I'd like to throw in a comment or 2:
Balance, comfort, and just the overall wield-ability of this knife is among the best I've ever used. I can't remember the length, seems like a 250mm? It was a little longer than my Richmond Ultimatum I believe. Non-stick properties are absolutely excellent, although I had the freak occurrence of a potato gluing itself up on the higher portion of the blade 1 time. This can kinda happen on any knife if you cut enough stuff, but otherwise the convex of the grind was very close to perfect 50/50, as I didn't notice any steering issues whatsoever.
Sharpening was pretty brief for me personally as I had some other blades to fool with at the time. The high hardness makes it feel as though it is skating around on the Shapton GlassStones, but it still managed to cut at a decent rate. I did not put high refinement on the blade as that is not how most cooks will use it in a pro kitchen (well, not the guys around here anyhow), but I believe I did a progression of 320, 1k, 2k, strop on 1 micron diamond/balsa. This was a clean edge with some bite still, and it lasted a good hot minute.
Profile is as good as they get: The right amount of belly, right amount of point in the tip. Very light weight for the size.

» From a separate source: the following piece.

not checked against measurements; from a constrained structure, not a true saddle; one patch of a glass that a learned potential made; the slab has a lower form), the TS energy relative to separated reactants is 0.37 eV and the surface reaction barrier starting from the adsorbed state is 1.25 eV. We ran r2SCAN + T-matrix and Boltzmann transport on Cu on Ga's site in beta-Ga2O3 (C2/m) (octahedral Ga site, neutral, 2 unpaired electrons, 1e20 defects/cm³, averaged over directions) (remark: this method missed its lab check; leaves out scattering by the defect's spin or reorientation) and found that its lattice thermal conductivity (T = 300 K, boundary mean free path Λ_b = 20 nm) is 6.00 W/mK, its lattice thermal conductivity (T = 300 K, boundary mean free path Λ_b = 100 nm) is 9.91 W/mK and its lattice thermal conductivity (T = 300 K, boundary mean free path Λ_b = 1000 nm) is 15.1 W/mK. We ran r2SCAN ΔSCF on r2SCAN+rVV10 geometries on a surface Ni atom (bonded to 4 Si, and to C and In of the adsorbate; 0.4 Å above the adsorbate-free surface's top heavy atom) beside intact adsorbed InMe3 on bare NiSi(010), in the setting Pnma, whose b is the shortest axis (coverage 0.89 per nm²) (remark: its lab check passed, but had no case like this; the thin slab distorts; the surface is metastable, as it has a lower form; partly dissociated, with a bond stretched by over 18%; its calibration, in a metal, may not carry over; at best metastable, as a reacted form is lower) and found that its Ni 2p3/2 core-level binding energy relative to E_F (calibrated against one experimental peak) is 853.19 eV. When the Cr–Y pair (neutral atoms, isolated) (lowest electronic state found, unrestricted calculation) is calculated with scalar-relativistic r2SCAN, the net number of unpaired electrons at 0.25 Å is 1, the net number of unpaired electrons at 0.3 Å is 3, the net number of unpaired electrons at 0.35 Å is 5, the net number of unpaired electrons at 0.4 Å is 5, the net number of unpaired electrons at 0.45 Å is 5 and the net number of unpaired electrons at 0.5 Å is 1. We ran HSE06 on r2SCAN geometries on an In atom (bonded to 5 O; 3.67 Å from the defect) at interstitial H (charge +1; as a hydroxyl; nearest metals Zn at 2.4 Å, Zn at 2.5 Å, In at 2.6 Å, In at 2.8 Å and Ga at 3.3 Å) in amorphous InGaZnO4 generated with a cooling rate of 3 K/ps (remark: such values missed their lab check, which had only other elements; a learned potential made the glass) and found that its indium-115 quadrupolar coupling C_Q is 228 MHz. We ran HSE06 ΔSCF on the mean line of the regular O atoms inside the amorphous SiO2 in a stack of SiO2/4H-SiC(11-20) stack (remark: one small model of the interface) and found that its O 1s core-level binding energy referenced to the VBM of 4H-SiC and calibrated against one experimental peak is 530.80 eV. We ran r²SCAN on an O atom (bonded to 3 In and 1 Ga; 3.09 Å from the defect) at interstitial H (charge +1; as a hydroxyl; nearest metals In at 2.6 Å, In at 2.7 Å, In at 2.7 Å, Zn at 2.8 Å and Ga at 3.2 Å) in In-Ga-Zn oxide (amorphous, 2:1:1 metal atomic ratio) (remark: such values missed their lab check; a learned potential made the glass) and found that its ¹⁷O quadrupole coupling constant (C_Q) is 3.53 MHz and its η (EFG) is 0.17. When the B1 TiC (001)–FCC Ir (111) contact (bottom-to-top order, 11:16 surface-cell match, maximum strain 1%, 4° twist between close-packed rows of successive crystals) is calculated with PBEsol (remark: the same calculation in r2SCAN missed its lab check; an idealized interface), the work of adhesion between TiC (bottom) and Ir (top) is 3.23 J/m2. When a freestanding (-101)-oriented monoclinic ZrO2 (P21/c) thin film with a thickness of 8 cation layers (3 H2O(ads) per side per cell, cell area 35 Å²) is calculated with r2SCAN on r2SCAN+rVV10 geometries (remark: not checked against measurements; sensitive to the arrangement of H), the absolute difference in E_vac between the top and bottom surfaces is 0.00 eV. When vacancy-compensated Y-doped ZrO2 in the antipolar Pbca structure, 6.25% Y on cation sites, 1.56% V_O on O sites (in-plane lattice fixed to the polar phase's (001) plane at +3% biaxial strain, most stable orientation of this phase, one Zr30Y2O63 special quasirandom structure) is calculated with r2SCAN+rVV10, the volume per cation site is 35.03 Å³ and the mean in-plane stress (tensile positive) is 9.8 GPa. When the Y vacancy on Al/Y-terminated D019 Al3Y(10-10) (ideal cut, lowest-energy termination) is calculated with PBEsol + transition-state theory with r2SCAN vibrations (remark: the same calculation in r2SCAN missed its lab check on pure metals' adatoms; a lower path may exist), the log10 of the defect diffusivity along [001] in cm²/s at 300 °C is -20.3, the log10 of the surface diffusion coefficient for mass transport times layer thickness, δD_s in cm³/s, at 100 °C along [001] for the stoichiometric crystal is -49.4, the log10 of the surface diffusion coefficient for mass transport times layer thickness, δD_s in cm³/s, at 300 °C along [001] for the stoichiometric crystal is -34.7 and the log10 of the surface diffusion coefficient for mass transport times layer thickness, δD_s in cm³/s, at 400 °C along [001] for the stoichiometric crystal is -30.7. When the reaction B-N + NH3 → B-NH2 + H-N of one molecule with one B-N bond in a-BN with sp² hybridization (at a typical 1.5 Å bond making B–N–B angles of 114° and 115°, target B bonded to 3 N, leaving N to 3 B) is calculated with r2SCAN+rVV10 (remark: this method missed its lab check on reaction energies; the glass is a bond-switching model; other bonds change too), the reaction energy relative to the gas-phase molecule and the pristine glass (negative = exothermic) is -0.67 eV. When the reaction O-H* + HfCp(OMe)3 → O-Hf(C5H5)(OMe)2* + MeOH (HfCp(OMe)3 = (cyclopentadienyl)trimethoxohafnium) on amorphous MoO3 with 4.1 × 10¹⁴ OH/cm² (model of Mo native oxide) (slab cell with a surface area of 1.46 nm²) is calculated with HSE06-D3(BJ)//r2SCAN+rVV10 (remark: r2SCAN+rVV10 missed its lab check on barriers; from a constrained structure, not a true saddle; includes a rearrangement of the surface; one patch of a glass that a learned potential made), the surface reaction barrier starting from the adsorbed state is 0.78 eV. We ran r2SCAN-D4/SMD//B3LYP-D4 with no outer waters on the aqueous equilibrium [Ge(OH)5]⁻ + C6H6O2 ⇌ [Ge(C6H4O2)(OH)3]⁻ + 2 H2O (ligand, in any protonation state: catecholate) (remark: not checked against measurements, and ωB97M-V/SMD's mean absolute error on binding constants is 8.1 log units) and found that its log K value for the reaction at 25 °C is 8.7.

I believe Aaron says he'd like this knife even lighter. Personally, I think a little more weight might be good. Either way, this knife is awesome even as it is. When using blades of this caliber it is kinda hard to give any meaningful criticism, other than maybe steel properties and grind. The handle was just beautiful, good size and taper, fit was as good as it gets. I believe Aaron said that Pierre would charge around $500 for this knife, and IMO it is worth every penny. Excellent, there's not much you can do to improve this one, it was an honor to use it. Thanks again Pierre!